Task brief>
Using the data that follows, return exactly the lines from the one that contains "CsHS (space group" through the one that contains "GaB2As3 (space group", ends included.

Stored data
#####

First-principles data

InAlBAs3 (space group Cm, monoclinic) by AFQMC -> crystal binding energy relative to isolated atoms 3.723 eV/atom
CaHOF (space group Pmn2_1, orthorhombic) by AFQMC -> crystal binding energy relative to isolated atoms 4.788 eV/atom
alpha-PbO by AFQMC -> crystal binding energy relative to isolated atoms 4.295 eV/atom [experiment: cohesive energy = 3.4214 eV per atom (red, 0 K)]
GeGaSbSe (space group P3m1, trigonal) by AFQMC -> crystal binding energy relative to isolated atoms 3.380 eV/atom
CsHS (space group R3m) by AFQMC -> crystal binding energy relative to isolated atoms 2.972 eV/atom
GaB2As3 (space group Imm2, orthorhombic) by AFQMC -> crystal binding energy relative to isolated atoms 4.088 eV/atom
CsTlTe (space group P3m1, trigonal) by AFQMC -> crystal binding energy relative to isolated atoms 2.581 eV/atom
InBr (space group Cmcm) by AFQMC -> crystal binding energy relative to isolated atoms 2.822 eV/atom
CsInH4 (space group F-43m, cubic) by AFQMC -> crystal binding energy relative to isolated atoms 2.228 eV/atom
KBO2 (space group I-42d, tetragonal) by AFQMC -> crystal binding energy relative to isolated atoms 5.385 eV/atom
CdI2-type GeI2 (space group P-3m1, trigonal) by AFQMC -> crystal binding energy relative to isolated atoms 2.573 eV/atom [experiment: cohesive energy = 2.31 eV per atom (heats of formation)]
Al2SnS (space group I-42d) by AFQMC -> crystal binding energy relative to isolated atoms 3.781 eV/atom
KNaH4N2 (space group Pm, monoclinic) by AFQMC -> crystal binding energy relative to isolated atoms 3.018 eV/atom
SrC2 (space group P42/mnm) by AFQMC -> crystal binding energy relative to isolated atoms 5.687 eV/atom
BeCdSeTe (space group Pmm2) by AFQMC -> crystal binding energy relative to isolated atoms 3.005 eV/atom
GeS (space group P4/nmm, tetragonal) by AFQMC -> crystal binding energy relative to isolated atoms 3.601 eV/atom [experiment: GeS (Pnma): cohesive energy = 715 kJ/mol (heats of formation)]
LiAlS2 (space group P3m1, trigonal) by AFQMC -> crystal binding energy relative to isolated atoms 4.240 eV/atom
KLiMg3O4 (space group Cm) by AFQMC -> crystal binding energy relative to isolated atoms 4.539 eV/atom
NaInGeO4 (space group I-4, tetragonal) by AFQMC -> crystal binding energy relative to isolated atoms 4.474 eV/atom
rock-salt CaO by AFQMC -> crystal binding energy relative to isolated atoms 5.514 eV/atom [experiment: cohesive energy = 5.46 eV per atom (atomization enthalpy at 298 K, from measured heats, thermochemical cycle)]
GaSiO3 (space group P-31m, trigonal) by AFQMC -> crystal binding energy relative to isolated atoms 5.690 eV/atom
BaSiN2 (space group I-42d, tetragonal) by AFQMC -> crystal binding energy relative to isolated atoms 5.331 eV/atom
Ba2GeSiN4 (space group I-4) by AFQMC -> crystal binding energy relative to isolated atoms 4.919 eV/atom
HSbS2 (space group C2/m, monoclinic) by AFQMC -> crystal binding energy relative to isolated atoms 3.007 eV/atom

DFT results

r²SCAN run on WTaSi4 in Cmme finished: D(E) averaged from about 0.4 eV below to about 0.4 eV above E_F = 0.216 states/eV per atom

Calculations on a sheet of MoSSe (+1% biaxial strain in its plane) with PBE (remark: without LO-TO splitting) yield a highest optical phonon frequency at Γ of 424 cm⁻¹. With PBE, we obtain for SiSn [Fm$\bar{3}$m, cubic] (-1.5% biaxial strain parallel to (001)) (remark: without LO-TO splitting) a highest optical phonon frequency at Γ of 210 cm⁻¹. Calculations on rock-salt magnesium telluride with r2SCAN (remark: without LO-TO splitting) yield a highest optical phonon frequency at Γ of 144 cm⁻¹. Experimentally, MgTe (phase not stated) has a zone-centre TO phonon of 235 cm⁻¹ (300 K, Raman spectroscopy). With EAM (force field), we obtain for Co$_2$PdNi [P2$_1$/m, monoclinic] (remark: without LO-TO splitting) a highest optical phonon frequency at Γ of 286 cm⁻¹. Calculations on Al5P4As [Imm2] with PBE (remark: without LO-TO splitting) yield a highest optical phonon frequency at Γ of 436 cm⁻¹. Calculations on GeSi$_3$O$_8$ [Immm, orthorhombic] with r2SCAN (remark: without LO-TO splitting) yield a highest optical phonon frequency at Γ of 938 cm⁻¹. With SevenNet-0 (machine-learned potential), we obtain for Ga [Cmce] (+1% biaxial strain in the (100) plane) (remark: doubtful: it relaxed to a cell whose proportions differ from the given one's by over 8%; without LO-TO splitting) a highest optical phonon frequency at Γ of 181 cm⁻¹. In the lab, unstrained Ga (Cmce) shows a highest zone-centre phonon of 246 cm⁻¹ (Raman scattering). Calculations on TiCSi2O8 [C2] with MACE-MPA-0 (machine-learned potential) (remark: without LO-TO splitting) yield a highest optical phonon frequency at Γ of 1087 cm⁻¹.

#####

Exercise response>
CsHS (space group R3m) by AFQMC -> crystal binding energy relative to isolated atoms 2.972 eV/atom
GaB2As3 (space group Imm2, orthorhombic) by AFQMC -> crystal binding energy relative to isolated atoms 4.088 eV/atom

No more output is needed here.